§ What the exercise asks: From the entries below, transcribe exactly the lines between the line holding "IrB3 (P-6m2, no." and the line holding "VCoNiPt (Pmmm, no.", inclusive; skip all other lines.

[Records shown Boundary: Start]

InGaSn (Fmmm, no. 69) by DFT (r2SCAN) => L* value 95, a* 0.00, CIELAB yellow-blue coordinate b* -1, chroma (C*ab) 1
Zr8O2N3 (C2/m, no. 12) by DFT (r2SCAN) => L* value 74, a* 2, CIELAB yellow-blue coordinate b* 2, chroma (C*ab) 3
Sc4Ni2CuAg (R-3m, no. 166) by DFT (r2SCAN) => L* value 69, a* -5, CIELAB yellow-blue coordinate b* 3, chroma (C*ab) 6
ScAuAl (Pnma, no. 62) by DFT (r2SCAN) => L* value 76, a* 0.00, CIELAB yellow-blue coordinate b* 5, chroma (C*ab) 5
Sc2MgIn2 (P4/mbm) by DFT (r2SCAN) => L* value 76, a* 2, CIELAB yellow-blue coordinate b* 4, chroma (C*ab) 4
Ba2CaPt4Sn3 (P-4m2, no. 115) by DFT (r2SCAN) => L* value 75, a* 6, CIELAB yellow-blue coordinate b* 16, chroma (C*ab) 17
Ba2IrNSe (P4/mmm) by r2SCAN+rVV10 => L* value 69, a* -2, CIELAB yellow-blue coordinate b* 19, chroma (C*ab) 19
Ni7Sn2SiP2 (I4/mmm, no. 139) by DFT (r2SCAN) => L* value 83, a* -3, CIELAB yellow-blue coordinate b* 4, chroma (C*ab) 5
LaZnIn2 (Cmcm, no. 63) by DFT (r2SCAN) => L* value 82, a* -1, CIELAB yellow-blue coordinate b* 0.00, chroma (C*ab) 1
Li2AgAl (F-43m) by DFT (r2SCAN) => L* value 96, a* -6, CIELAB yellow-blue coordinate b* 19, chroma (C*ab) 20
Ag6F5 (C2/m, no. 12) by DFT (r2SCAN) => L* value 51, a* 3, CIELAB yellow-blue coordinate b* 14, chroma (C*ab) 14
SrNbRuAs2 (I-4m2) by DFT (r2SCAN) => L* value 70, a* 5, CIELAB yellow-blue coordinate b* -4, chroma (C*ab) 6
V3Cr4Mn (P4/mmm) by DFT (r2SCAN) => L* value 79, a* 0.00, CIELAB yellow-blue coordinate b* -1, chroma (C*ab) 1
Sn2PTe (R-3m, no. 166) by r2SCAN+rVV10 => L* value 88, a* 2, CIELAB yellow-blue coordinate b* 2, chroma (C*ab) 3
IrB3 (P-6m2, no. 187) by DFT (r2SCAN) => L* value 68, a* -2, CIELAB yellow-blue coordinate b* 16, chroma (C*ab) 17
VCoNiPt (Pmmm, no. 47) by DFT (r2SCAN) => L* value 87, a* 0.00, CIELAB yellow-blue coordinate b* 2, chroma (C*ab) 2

[Records shown Boundary: End]
[Records shown Boundary: Start]

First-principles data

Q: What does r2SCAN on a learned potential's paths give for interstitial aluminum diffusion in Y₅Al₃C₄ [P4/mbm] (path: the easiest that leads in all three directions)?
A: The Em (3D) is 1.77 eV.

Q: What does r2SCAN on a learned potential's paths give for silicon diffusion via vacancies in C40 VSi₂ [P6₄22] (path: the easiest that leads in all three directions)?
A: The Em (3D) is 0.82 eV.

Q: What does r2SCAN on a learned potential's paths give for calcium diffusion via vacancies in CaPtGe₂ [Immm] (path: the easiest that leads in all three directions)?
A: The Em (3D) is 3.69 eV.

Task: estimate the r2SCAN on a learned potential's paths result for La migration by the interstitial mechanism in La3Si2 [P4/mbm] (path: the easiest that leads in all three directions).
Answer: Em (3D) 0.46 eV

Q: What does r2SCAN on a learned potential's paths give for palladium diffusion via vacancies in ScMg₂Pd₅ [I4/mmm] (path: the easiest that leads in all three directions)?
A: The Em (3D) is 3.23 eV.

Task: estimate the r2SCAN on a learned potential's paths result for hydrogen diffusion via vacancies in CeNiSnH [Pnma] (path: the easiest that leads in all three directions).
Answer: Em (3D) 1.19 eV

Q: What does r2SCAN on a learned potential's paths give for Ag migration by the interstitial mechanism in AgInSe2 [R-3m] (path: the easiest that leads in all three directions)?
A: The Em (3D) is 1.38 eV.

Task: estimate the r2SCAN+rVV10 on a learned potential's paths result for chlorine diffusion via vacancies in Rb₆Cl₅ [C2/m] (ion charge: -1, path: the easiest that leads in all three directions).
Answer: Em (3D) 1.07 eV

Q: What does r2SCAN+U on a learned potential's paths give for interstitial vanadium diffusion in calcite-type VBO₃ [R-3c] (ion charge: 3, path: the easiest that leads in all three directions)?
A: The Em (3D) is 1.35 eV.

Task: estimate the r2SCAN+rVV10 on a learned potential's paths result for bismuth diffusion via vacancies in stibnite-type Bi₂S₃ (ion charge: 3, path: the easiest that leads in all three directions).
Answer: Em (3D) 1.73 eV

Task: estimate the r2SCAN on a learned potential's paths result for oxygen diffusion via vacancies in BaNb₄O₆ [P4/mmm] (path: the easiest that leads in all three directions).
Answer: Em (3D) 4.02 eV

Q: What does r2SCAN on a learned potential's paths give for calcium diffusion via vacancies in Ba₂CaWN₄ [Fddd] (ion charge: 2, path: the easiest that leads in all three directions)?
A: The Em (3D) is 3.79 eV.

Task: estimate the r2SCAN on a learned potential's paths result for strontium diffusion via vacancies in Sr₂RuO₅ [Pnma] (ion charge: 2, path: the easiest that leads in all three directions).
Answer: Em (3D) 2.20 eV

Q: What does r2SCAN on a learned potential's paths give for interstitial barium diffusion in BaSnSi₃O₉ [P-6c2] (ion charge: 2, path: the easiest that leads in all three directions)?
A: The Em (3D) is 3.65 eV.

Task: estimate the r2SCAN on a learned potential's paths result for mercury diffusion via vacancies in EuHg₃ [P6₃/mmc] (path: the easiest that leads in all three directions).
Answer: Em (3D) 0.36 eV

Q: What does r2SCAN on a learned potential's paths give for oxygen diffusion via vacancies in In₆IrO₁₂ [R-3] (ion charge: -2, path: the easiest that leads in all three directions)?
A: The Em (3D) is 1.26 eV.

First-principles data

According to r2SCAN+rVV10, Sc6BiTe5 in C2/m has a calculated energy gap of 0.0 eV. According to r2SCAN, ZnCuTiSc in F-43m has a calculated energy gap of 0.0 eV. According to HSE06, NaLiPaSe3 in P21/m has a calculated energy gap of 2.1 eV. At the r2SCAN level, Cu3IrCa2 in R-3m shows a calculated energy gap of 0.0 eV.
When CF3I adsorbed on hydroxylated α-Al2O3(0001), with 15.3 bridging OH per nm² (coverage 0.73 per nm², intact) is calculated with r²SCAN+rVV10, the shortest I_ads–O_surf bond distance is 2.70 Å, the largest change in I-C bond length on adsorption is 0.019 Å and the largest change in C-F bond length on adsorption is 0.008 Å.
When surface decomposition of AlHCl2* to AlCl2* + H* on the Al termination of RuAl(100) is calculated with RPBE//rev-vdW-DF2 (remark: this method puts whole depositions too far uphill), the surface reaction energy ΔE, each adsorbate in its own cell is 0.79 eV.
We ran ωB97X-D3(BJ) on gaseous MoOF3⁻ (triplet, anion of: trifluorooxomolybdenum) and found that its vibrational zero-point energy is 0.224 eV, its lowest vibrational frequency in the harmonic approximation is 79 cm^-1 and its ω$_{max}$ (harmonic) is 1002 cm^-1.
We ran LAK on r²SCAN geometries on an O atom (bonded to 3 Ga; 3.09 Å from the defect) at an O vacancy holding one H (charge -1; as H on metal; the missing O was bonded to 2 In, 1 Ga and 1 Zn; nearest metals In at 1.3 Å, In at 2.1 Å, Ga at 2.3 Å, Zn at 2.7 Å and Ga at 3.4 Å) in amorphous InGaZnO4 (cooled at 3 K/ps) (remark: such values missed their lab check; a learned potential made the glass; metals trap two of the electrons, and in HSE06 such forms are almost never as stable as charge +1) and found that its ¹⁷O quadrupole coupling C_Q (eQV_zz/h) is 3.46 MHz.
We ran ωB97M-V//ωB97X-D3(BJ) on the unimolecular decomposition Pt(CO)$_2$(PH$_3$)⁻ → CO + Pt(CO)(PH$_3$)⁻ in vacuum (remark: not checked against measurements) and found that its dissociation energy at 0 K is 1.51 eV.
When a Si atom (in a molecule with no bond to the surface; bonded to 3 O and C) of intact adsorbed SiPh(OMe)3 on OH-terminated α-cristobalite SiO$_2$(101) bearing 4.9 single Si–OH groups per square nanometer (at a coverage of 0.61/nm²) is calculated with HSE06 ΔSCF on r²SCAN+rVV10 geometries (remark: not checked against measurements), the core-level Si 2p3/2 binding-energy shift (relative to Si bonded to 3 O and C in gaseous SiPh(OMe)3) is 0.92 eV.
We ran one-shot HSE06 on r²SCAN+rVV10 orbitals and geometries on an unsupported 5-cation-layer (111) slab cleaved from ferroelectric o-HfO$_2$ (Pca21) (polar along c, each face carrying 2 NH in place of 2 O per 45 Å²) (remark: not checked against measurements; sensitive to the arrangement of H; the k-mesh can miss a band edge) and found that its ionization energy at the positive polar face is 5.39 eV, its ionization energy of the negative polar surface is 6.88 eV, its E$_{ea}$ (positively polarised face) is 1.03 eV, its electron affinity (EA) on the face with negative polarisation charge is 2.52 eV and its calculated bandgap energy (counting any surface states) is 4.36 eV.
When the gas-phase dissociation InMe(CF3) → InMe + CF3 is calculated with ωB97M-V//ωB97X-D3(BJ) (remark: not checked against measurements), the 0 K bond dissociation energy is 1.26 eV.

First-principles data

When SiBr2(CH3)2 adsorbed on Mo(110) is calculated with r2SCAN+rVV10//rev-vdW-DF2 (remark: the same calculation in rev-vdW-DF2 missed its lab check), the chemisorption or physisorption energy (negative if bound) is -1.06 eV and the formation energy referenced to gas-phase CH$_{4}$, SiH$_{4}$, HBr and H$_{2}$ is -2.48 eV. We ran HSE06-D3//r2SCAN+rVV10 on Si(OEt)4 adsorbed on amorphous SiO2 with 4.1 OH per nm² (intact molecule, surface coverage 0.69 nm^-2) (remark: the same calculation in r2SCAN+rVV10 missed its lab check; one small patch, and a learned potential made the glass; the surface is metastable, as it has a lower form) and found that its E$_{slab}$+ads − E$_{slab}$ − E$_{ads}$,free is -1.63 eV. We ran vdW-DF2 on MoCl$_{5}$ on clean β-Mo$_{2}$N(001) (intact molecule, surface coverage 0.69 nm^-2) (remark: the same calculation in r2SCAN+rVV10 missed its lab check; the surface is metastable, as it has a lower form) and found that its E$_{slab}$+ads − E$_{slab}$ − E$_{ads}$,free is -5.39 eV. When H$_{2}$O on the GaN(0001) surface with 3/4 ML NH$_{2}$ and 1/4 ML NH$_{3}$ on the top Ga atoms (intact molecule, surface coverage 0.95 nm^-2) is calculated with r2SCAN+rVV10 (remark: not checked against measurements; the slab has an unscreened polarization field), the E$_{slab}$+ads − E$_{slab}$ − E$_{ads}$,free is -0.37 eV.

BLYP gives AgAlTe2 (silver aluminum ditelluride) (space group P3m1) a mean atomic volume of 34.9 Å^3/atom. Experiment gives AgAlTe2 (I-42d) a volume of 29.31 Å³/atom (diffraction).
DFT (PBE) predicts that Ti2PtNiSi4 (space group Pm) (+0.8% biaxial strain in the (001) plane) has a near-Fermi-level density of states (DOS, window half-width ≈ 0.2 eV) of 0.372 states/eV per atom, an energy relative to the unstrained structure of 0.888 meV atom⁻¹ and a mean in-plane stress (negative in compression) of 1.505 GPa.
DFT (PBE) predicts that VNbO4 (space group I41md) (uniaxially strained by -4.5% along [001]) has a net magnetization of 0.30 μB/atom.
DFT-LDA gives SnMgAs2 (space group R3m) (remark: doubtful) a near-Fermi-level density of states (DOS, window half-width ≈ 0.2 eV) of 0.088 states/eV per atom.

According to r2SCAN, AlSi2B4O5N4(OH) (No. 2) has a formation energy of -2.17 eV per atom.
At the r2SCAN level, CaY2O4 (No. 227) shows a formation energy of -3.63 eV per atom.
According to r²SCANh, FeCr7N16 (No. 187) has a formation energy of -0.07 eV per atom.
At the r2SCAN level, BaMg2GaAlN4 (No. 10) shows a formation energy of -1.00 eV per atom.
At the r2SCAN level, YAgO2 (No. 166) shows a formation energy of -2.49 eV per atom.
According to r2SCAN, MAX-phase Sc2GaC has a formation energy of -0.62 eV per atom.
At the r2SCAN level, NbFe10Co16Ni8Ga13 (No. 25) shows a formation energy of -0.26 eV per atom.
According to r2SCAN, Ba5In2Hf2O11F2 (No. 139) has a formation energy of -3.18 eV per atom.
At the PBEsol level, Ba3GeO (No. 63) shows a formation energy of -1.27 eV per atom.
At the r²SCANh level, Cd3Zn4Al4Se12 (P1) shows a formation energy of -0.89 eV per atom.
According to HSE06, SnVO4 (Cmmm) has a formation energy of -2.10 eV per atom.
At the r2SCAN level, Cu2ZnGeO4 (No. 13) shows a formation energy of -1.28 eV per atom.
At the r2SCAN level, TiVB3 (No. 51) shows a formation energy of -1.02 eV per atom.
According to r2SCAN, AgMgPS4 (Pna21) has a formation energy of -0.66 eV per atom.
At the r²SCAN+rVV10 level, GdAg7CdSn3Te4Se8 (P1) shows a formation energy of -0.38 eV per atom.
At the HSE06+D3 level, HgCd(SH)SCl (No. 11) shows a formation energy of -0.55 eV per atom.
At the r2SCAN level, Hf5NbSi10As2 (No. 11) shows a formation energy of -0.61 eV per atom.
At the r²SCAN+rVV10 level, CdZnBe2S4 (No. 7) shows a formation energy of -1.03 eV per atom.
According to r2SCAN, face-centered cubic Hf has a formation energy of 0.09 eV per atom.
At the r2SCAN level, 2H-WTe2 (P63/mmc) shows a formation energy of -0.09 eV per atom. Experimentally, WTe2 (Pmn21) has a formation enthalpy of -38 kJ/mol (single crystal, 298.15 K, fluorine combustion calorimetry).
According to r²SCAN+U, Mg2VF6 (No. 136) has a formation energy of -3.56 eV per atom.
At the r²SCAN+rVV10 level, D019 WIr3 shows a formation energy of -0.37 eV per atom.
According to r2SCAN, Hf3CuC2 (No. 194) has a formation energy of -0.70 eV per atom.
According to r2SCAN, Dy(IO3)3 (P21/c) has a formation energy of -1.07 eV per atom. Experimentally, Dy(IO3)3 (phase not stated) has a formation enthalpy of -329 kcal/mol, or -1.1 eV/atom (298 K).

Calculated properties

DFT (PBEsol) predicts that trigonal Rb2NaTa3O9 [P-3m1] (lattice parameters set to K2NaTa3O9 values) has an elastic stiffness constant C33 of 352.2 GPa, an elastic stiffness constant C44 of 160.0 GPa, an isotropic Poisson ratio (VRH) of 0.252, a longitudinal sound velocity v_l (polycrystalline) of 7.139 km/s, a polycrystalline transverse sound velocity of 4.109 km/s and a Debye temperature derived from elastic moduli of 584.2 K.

[Records shown Boundary: End]
[Records shown Boundary: Start]

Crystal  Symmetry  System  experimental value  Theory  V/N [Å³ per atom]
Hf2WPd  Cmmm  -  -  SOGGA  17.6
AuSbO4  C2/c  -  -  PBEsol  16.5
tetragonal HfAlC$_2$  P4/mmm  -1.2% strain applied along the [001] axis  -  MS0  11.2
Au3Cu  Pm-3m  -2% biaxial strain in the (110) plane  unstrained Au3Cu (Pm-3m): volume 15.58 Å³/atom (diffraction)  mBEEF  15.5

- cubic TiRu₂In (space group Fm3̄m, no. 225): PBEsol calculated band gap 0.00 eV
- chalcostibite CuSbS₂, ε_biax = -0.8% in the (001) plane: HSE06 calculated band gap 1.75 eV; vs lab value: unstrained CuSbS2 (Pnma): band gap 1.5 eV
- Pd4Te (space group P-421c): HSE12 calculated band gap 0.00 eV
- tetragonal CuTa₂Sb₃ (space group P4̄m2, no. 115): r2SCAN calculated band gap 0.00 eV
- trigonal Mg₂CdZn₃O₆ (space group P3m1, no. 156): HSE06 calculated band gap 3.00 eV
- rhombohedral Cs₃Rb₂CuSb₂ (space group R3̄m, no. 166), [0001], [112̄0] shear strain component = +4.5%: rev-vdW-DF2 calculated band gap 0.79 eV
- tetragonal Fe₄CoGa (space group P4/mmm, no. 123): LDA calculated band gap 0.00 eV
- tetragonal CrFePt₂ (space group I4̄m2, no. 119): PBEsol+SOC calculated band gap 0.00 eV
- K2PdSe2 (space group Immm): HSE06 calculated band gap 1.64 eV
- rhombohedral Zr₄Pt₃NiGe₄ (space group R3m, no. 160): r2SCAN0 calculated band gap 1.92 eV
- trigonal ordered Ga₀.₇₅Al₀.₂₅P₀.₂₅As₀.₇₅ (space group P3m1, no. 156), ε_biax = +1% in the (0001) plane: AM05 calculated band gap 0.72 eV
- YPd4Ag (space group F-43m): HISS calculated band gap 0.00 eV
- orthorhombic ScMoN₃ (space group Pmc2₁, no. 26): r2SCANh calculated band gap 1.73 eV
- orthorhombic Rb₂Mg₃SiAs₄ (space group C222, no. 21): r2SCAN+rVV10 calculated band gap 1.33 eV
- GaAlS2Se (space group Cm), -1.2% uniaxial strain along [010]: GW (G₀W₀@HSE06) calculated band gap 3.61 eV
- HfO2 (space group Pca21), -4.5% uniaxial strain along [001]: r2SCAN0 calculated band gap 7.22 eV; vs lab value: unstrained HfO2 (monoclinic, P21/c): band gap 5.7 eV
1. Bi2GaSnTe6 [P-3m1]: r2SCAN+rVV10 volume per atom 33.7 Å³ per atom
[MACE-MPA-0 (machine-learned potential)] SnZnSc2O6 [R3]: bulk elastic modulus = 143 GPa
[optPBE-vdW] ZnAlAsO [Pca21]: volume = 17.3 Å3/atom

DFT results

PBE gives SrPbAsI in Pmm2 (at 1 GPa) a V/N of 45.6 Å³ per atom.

[Records shown Boundary: End]

§ Answer:
IrB3 (P-6m2, no. 187) by DFT (r2SCAN) => L* value 68, a* -2, CIELAB yellow-blue coordinate b* 16, chroma (C*ab) 17
VCoNiPt (Pmmm, no. 47) by DFT (r2SCAN) => L* value 87, a* 0.00, CIELAB yellow-blue coordinate b* 2, chroma (C*ab) 2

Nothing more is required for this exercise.